Interurban Cars

Laconia 1904 Terre Haute Indianapolis & Eastern 50
Laconia 1904
Terre Haute Indianapolis & Eastern 50
Description:Single-end railroad-roof wood combine

Equipment Information

Terre Haute Indianapolis & Eastern 50, named the “Clinton,” is an all-wood combination passenger-baggage car designed for service on the THI&E interurban lines radiating out of Indianapolis. It was modernized and given its name by the THI&E in the 1920s. The car was retired in 1933 and the body made into a cottage at Shafer Lake, Indiana. It was rescued by IRM in 1996 and is in storage awaiting full restoration.

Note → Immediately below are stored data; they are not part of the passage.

Relaxed surfaces of AsB6N4 (P3)

Miller indices refer to the conventional cell with roughly a = 5.0 Å, c = 33.1 Å. A slab's termination, or an adsorbate's site, needn't be the most stable one. Unless it was free, the lattice is the bulk crystal's, which may come from another functional.

A (0001) slab (6 As, 36 B and 24 N atoms), relaxed in r2SCAN with the first 34 atoms held:
66
Lattice="4.9774 0 0 -2.4887 4.3105 0 0 0 44.4945" pbc="T T F"
As 0 2.874 14.092
B 0 1.065 15.27
B -1.566 3.778 15.27
B 1.566 3.778 15.27
B 1.446 0.835 16.363
B 3.532 0.835 16.363
B 2.489 2.641 16.363
B 0 1.669 17.005
B -1.043 3.476 17.005
B 1.043 3.476 17.005
B 0.921 0.532 18.097
B 4.057 0.532 18.097
B 2.489 3.247 18.097
As 2.489 1.437 19.275
As 0 2.874 21.636
As -0.7 1.652 23.606
As 1.409 2.878 23.606
As -0.708 4.091 23.606
N 1.244 0.718 27.218
N 3.733 0.718 27.218
B 0 1.437 27.221
B 2.489 1.437 27.22
N 0 2.874 27.229
N 2.489 2.874 27.218
B -1.244 3.592 27.221
B 1.244 3.592 27.221
B 1.244 0.718 30.667
B 3.733 0.718 30.667
N 0 1.437 30.666
N 2.489 1.437 30.665
B 0 2.874 30.667
B 2.489 2.874 30.667
N -1.244 3.592 30.666
N 1.244 3.592 30.666
N 1.244 0.718 6.951
N 3.733 0.718 6.951
B 0 1.437 6.953
B 2.489 1.437 6.952
N 0 2.874 6.951
N 2.489 2.874 6.951
B -1.244 3.592 6.953
B 1.244 3.592 6.953
B 1.244 0.718 10.396
B 3.733 0.718 10.396
N 0 1.437 10.394
N 2.489 1.437 10.405
B 0 2.874 10.398
B 2.489 2.874 10.396
N -1.245 3.592 10.394
N 1.245 3.592 10.394
N 1.244 0.718 34.111
N 3.733 0.718 34.111
B 0 1.437 34.111
B 2.489 1.437 34.111
N 0 2.874 34.111
N 2.489 2.874 34.111
B -1.244 3.592 34.111
B 1.244 3.592 34.111
B 1.244 0.718 37.556
B 3.733 0.718 37.556
N 0 1.437 37.557
N 2.489 1.437 37.557
B 0 2.874 37.556
B 2.489 2.874 37.556
N -1.244 3.592 37.557
N 1.244 3.592 37.557
Relaxed structures: RuAl2

Hydrostatic pressure was applied to RuAl2. The atoms and the lattice relaxed at each pressure.

RuAl2 (I4/mmm), relaxed in revPBE (GPAW):
{"group": "I4/mmm", "cell": {"a": 3.168, "c": 8.516}, "sites": [["Al", "4e", 0, 0, 0.3404], ["Ru", "2a", 0, 0, 0]]}

RuAl2 (I4/mmm), relaxed in PBEsol (SIESTA):
{"group": "I4/mmm", "cell": {"a": 3.132, "c": 8.426}, "sites": [["Al", "4e", 0, 0, 0.34], ["Ru", "2a", 0, 0, 0]]}

RuAl2 (I4/mmm), at 4 GPa, relaxed in PBE (VASP):
{"group": "I4/mmm", "cell": {"a": 3.127, "c": 8.402}, "sites": [["Al", "4e", 0, 0, 0.3401], ["Ru", "2a", 0, 0, 0]]}

RuAl2 (I4/mmm), at 4 GPa, relaxed in PBEsol (SIESTA):
{"group": "I4/mmm", "cell": {"a": 3.11, "c": 8.367}, "sites": [["Al", "4e", 0, 0, 0.3396], ["Ru", "2a", 0, 0, 0]]}

RuAl2 (I4/mmm), at 8 GPa, relaxed in PBE (VASP):
{"group": "I4/mmm", "cell": {"a": 3.106, "c": 8.343}, "sites": [["Al", "4e", 0, 0, 0.3397], ["Ru", "2a", 0, 0, 0]]}

RuAl2 (I4/mmm), at 8 GPa, relaxed in PBEsol (SIESTA):
{"group": "I4/mmm", "cell": {"a": 3.09, "c": 8.312}, "sites": [["Al", "4e", 0, 0, 0.3393], ["Ru", "2a", 0, 0, 0]]}

RuAl2 (I4/mmm), at 12 GPa, relaxed in PBE (VASP):
{"group": "I4/mmm", "cell": {"a": 3.086, "c": 8.289}, "sites": [["Al", "4e", 0, 0, 0.3394], ["Ru", "2a", 0, 0, 0]]}

RuAl2 (I4/mmm), at 12 GPa, relaxed in revPBE (GPAW):
{"group": "I4/mmm", "cell": {"a": 3.101, "c": 8.33}, "sites": [["Al", "4e", 0, 0, 0.3393], ["Ru", "2a", 0, 0, 0]]}

RuAl2 (I4/mmm), at 12 GPa, relaxed in r2SCAN (GPAW):
{"group": "I4/mmm", "cell": {"a": 3.07, "c": 8.283}, "sites": [["Al", "4e", 0, 0, 0.3395], ["Ru", "2a", 0, 0, 0]]}

RuAl2 (I4/mmm), at 12 GPa, relaxed in PBEsol (SIESTA):
{"group": "I4/mmm", "cell": {"a": 3.072, "c": 8.263}, "sites": [["Al", "4e", 0, 0, 0.339], ["Ru", "2a", 0, 0, 0]]}

Relaxed structures: Al2NP

Films of Al2NP with (11-20) faces were cut to different thicknesses. Each has the bulk's composition, and bare surfaces. Indices refer to the conventional cell of the ordered crystal (P3m1). The in-plane lattice was held at the bulk's, and all atoms relaxed.

Al2NP (P3m1), relaxed in PBE (GPAW):
{"group": "P3m1", "cell": {"a": 3.493, "c": 5.8}, "sites": [["Al", "1a", 0, 0, 0.0456], ["Al", "1b", "1/3", "2/3", 0.4596], ["N", "1a", 0, 0, 0.3757], ["P", "1b", "1/3", "2/3", 0.869]]}

Relaxed crystal structures

HfRhAs (P63mc), relaxed in r2SCAN:
{"group": "P6_3mc", "cell": {"a": 4.238, "c": 13.82}, "sites": [["As", "2a", 0, 0, 0], ["Rh", "2b", "1/3", "2/3", 0.0616], ["Hf", "2b", "1/3", "2/3", 0.6349], ["As", "2b", "1/3", "2/3", 0.2482], ["Rh", "2a", 0, 0, 0.3105], ["Hf", "2b", "1/3", "2/3", 0.8743]]}

HfRhAs (P63mc), relaxed in r2SCAN:
{"group": "P6_3mc", "cell": {"a": 4.252, "c": 20.793}, "sites": [["As", "2a", 0, 0, 0], ["Rh", "2b", "1/3", "2/3", 0.0416], ["Hf", "2b", "1/3", "2/3", 0.5833], ["As", "2b", "1/3", "2/3", 0.1664], ["Rh", "2b", "1/3", "2/3", 0.7089], ["Hf", "2a", 0, 0, 0.2514], ["As", "2b", "1/3", "2/3", 0.8356], ["Rh", "2a", 0, 0, 0.3762], ["Hf", "2b", "1/3", "2/3", 0.4243]]}

ZrRhAs (P63mc), relaxed in r2SCAN:
{"group": "P6_3mc", "cell": {"a": 4.272, "c": 20.883}, "sites": [["As", "2a", 0, 0, 0], ["Rh", "2b", "1/3", "2/3", 0.041], ["Zr", "2b", "1/3", "2/3", 0.5831], ["As", "2b", "1/3", "2/3", 0.1661], ["Rh", "2b", "1/3", "2/3", 0.7086], ["Zr", "2a", 0, 0, 0.251], ["As", "2b", "1/3", "2/3", 0.8355], ["Rh", "2a", 0, 0, 0.3757], ["Zr", "2b", "1/3", "2/3", 0.4233]]}

ZrIrAs (P63mc), relaxed in r2SCAN:
{"group": "P6_3mc", "cell": {"a": 4.31, "c": 28.144}, "sites": [["As", "2b", "1/3", "2/3", 0], ["Ir", "2b", "1/3", "2/3", 0.5307], ["Zr", "2a", 0, 0, 0.0618], ["As", "2b", "1/3", "2/3", 0.6239], ["Ir", "2a", 0, 0, 0.1559], ["Zr", "2b", "1/3", "2/3", 0.1876], ["As", "2a", 0, 0, 0.2504], ["Ir", "2b", "1/3", "2/3", 0.2815], ["Zr", "2b", "1/3", "2/3", 0.8135], ["As", "2b", "1/3", "2/3", 0.377], ["Ir", "2b", "1/3", "2/3", 0.907], ["Zr", "2a", 0, 0, 0.4427]]}

HfIrAs (P-62m), relaxed in r2SCAN:
{"group": "P-62m", "cell": {"a": 6.591, "c": 3.933}, "sites": [["Hf", "3f", 0.5877, 0, 0], ["Ir", "3g", 0.2596, 0, 0.5], ["As", "2d", "1/3", "2/3", 0.5], ["As", "1a", 0, 0, 0]]}
Relaxed structures from a DFT study of gaseous CoH(CO)3; name: tricarbonylhydridocobalt

They can include metastable forms and fragments. An ion may have rearranged or come apart. Learned potentials proposed many of the starting structures.

The neutral form of CoH(CO)3 (3 C, 1 Co, 1 H and 3 O atoms, singlet), relaxed in ωB97X-D3(BJ):
8
pbc="F F F"
Co 0.155 -0.01 -0.023
H 1.625 -0.209 -0.27
C -1.596 0.222 0.27
O -2.706 0.367 0.456
C 0.269 0.392 -1.756
O 0.42 0.629 -2.854
C 0.705 -0.527 1.591
O 1.128 -0.866 2.587

The cation of CoH(CO)3 (3 C, 1 Co, 1 H and 3 O atoms, charge +1, doublet), relaxed in ωB97X-D3(BJ):
8
pbc="F F F"
Co 0.187 -0.039 -0.034
H 1.607 -0.347 -0.286
C -1.692 0.368 0.302
O -2.767 0.6 0.497
C 0.323 0.366 -1.857
O 0.474 0.589 -2.942
C 0.738 -0.596 1.666
O 1.131 -0.941 2.654

The anion of CoH(CO)3 (3 C, 1 Co, 1 H and 3 O atoms, charge -1, doublet), relaxed in ωB97X-D3(BJ):
8
pbc="F F F"
Co -0.168 0.099 0.167
H 0.832 -0.48 -0.831
C -1.018 0.883 -1.167
O -1.489 1.344 -2.118
C 1.158 0.93 0.984
O 2.104 1.423 1.435
C -0.608 -1.541 0.649
O -0.812 -2.657 0.881

Relaxed structures: IrCu

Films of IrCu with (110) faces were cut to different thicknesses. Each has the bulk's composition, and bare surfaces. Indices refer to the conventional cell of the ordered crystal (P4/mmm). On the cubic axes of the simpler crystal in which Ir and Cu aren't told apart, (110) is of the type {100}. The in-plane lattice was held at the bulk's, and all atoms relaxed.

The (110) surface of IrCu (P4/mmm), 3.8 Å film, relaxed in PBEsol (GPAW):
4
Lattice="3.671 0 0 0 3.7529 0 0 0 14.8764" pbc="T T F"
Cu 1.835 0 6.468
Ir 0 1.876 6.633
Ir 0 0 8.243
Cu 1.835 1.876 8.408

The (110) surface of IrCu (P4/mmm), 7.5 Å film, relaxed in PBEsol (GPAW):
8
Lattice="3.671 0 0 0 3.7529 0 0 0 18.6293" pbc="T T F"
Cu 1.835 0 6.521
Ir 0 1.876 6.583
Ir 0 0 8.349
Cu 1.835 1.876 8.413
Cu 1.835 0 10.216
Ir 0 1.876 10.28
Ir 0 0 12.046
Cu 1.835 1.876 12.108

The (110) surface of IrCu (P4/mmm), 11.3 Å film, relaxed in PBEsol (GPAW):
12
Lattice="3.671 0 0 0 3.7529 0 0 0 22.3822" pbc="T T F"
Cu 1.835 0 6.507
Ir 0 1.876 6.594
Ir 0 0 8.34
Cu 1.835 1.876 8.404
Cu 1.835 0 10.24
Ir 0 1.876 10.252
Ir 0 0 12.13
Cu 1.835 1.876 12.142
Cu 1.835 0 13.978
Ir 0 1.876 14.042
Ir 0 0 15.788
Cu 1.835 1.876 15.875

The (110) surface of IrCu (P4/mmm), 15.0 Å film, relaxed in PBEsol (GPAW):
16
Lattice="3.671 0 0 0 3.7529 0 0 0 26.135" pbc="T T F"
Cu 1.835 0 6.502
Ir 0 1.876 6.585
Ir 0 0 8.34
Cu 1.835 1.876 8.401
Cu 1.835 0 10.235
Ir 0 1.876 10.255
Ir 0 0 12.124
Cu 1.835 1.876 12.128
Cu 1.835 0 14.007
Ir 0 1.876 14.011
Ir 0 0 15.88
Cu 1.835 1.876 15.9
Cu 1.835 0 17.734
Ir 0 1.876 17.795
Ir 0 0 19.55
Cu 1.835 1.876 19.633

Relaxed structures: Ba2TiSnO6

In Ba2TiSnO6, one Sn atom in 4 was replaced by Ga, In or Bi. All runs used one cell of 40 atoms, in which the atoms and the lattice relaxed.

Ga substituting for Sn in Ba2TiSnO6 (Fm-3m), 1 in 4, relaxed in PBEsol (VASP):
{"group": "Pm-3m", "cell": {"a": 8.067}, "sites": [["Ba", "8g", 0.2463, 0.2463, 0.2463], ["Ga", "1a", 0, 0, 0], ["O", "6e", 0, 0, 0.254], ["O", "6f", 0.2562, 0.5, 0.5], ["O", "12h", 0, 0.2436, 0.5], ["Sn", "3c", 0, 0.5, 0.5], ["Ti", "1b", 0.5, 0.5, 0.5], ["Ti", "3d", 0, 0, 0.5]]}

In substituting for Sn in Ba2TiSnO6 (Fm-3m), 1 in 4, relaxed in PBEsol (VASP):
{"group": "Pm-3m", "cell": {"a": 8.123}, "sites": [["Ba", "8g", 0.2486, 0.2486, 0.2486], ["In", "1a", 0, 0, 0], ["O", "6e", 0, 0, 0.2642], ["O", "6f", 0.2569, 0.5, 0.5], ["O", "12h", 0, 0.2451, 0.5], ["Sn", "3c", 0, 0.5, 0.5], ["Ti", "1b", 0.5, 0.5, 0.5], ["Ti", "3d", 0, 0, 0.5]]}

Bi substituting for Sn in Ba2TiSnO6 (Fm-3m), 1 in 4, spin-polarized, relaxed in r2SCAN (VASP):
{"group": "Pm-3m", "cell": {"a": 8.193}, "sites": [["Ba", "8g", 0.2523, 0.2523, 0.2523], ["Bi", "1a", 0, 0, 0], ["O", "6e", 0, 0, 0.2659], ["O", "6f", 0.2567, 0.5, 0.5], ["O", "12h", 0, 0.2456, 0.5], ["Sn", "3c", 0, 0.5, 0.5], ["Ti", "1b", 0.5, 0.5, 0.5], ["Ti", "3d", 0, 0, 0.5]]}

Bi substituting for Sn in Ba2TiSnO6 (Fm-3m), 1 in 4, spin-polarized, relaxed in PBEsol (VASP):
{"group": "Pm-3m", "cell": {"a": 8.155}, "sites": [["Ba", "8g", 0.2523, 0.2523, 0.2523], ["Bi", "1a", 0, 0, 0], ["O", "6e", 0, 0, 0.2661], ["O", "6f", 0.2573, 0.5, 0.5], ["O", "12h", 0, 0.2448, 0.5], ["Sn", "3c", 0, 0.5, 0.5], ["Ti", "1b", 0.5, 0.5, 0.5], ["Ti", "3d", 0, 0, 0.5]]}

Relaxed structures from a DFT study of these cases:
- bulk polar (Pca21) Hf0.5Zr0.5O2; ordered alloy, stress-free
- bulk fluorite-type CoSi2; stress-free
- a shorted capacitor of polar (Pca21) Hf0.5Zr0.5O2 (001) between Si-ended CoSi2(001) electrodes; 4 cation planes thick, ordered alloy, fluorite-type CoSi2 strained to fit the film, abrupt single-domain model

They can include metastable forms, forms that only their symmetry keeps from distorting, and reference structures, such as a clean host or a free molecule. Many lattices were held, and may come from another functional. Learned potentials proposed many of the starting structures, and made any amorphous part.

A periodic stack of film and electrode (6 Co, 4 Hf, 16 O, 16 Si and 4 Zr atoms), relaxed in r2SCAN+rVV10 with its third lattice vector free:
46
Lattice="0.0015 5.0351 0 -5.2453 0 0 -2.5153 -0.0565 20.9367" pbc="T T T"
Hf -0.161 4.94 0.005
O -1.897 0.921 0.649
O -4.53 1.624 0.662
O -1.221 3.588 1.253
O -3.867 3.999 1.252
Hf -5.059 2.63 2.503
Zr -2.438 4.974 2.511
O -0.653 0.908 3.177
O -3.287 1.673 3.156
O -1.357 3.587 3.78
O -4.004 4.006 3.782
Zr -2.786 2.594 5.025
Hf -5.413 4.979 5.02
O -1.937 0.874 5.641
O -4.563 1.653 5.682
O -1.231 3.576 6.35
O -3.879 4.011 6.348
Hf -5 2.736 7.569
Zr -2.383 4.85 7.6
O -0.994 1.227 8.202
O -3.629 1.353 8.205
Si -3.638 1.243 9.932
Si -6.29 1.254 9.929
Si -6.288 3.774 9.859
Si -3.696 3.783 9.862
Co -4.986 0.035 11.186
Co -2.362 2.511 11.177
Si -6.298 1.271 12.639
Si -3.674 1.273 12.636
Si -6.299 3.791 12.604
Si -3.675 3.786 12.605
Co -2.365 0.015 13.995
Co -4.987 2.527 13.995
Si -6.305 3.789 15.329
Si -3.678 3.785 15.339
Si -6.293 1.276 15.382
Si -3.673 1.261 15.376
Co -4.996 -0.027 16.789
Co -2.37 2.561 16.793
Si -3.786 3.68 18.035
Si -6.422 3.908 18.043
Si -3.5 1.129 18.127
Si -6.127 1.404 18.118
O -3.9 3.638 19.707
O -6.526 3.921 19.715
Zr -5.302 2.577 20.911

Terre Haute Indianapolis & Eastern 50 Details

Builder: Laconia
Year Built: 1904
Length: 61ft 6in
Width: 8ft 8in
Height: 13ft 1in
Weight: 80000 lbs
Brakes: None
Motors: None
Control: None
Compressor: None
Trucks: Shop
Description: Double End / Double Truck / Arch Roof / Combine Clinton
Arrived: 1996
Condition: Incomplete / unrestored / not operational

Photo gallery

Ownership History

1904-1907 – Indianapolis & Northwestern #50
1907-1930 – Terre Haute Indianapolis & Eastern #50
1930-1933 – Indiana Railroad #50
1933-1996 – Privately owned (house)
1996-present – Illinois Railway Museum, Union, IL

What was the Laconia Car Company?

THI&E car 50, and its sister car 58, are the only cars at IRM built by the Laconia Car Company and two out of only three surviving Laconia-built interurban cars anywhere. Laconia started out in 1848 as the Ranlet Car Company of Laconia, New Hampshire, a company which built wooden freight cars. Business expanded markedly during the Civil War, and following the war the company started building passenger cars as well. In 1894 it expanded to building electric streetcars, and became a successful mid-size car builder, with New England street railway companies forming most of its customer base. Sales to electric lines outside of the northeast were rare, and these two THI&E cars are the only surviving Laconia products built for any property west of New York City. Laconia transitioned to building steel cars in the 1910s, but business decreased over the course of the 1920s. The last streetcars were built in 1928 and the company closed for good in 1931.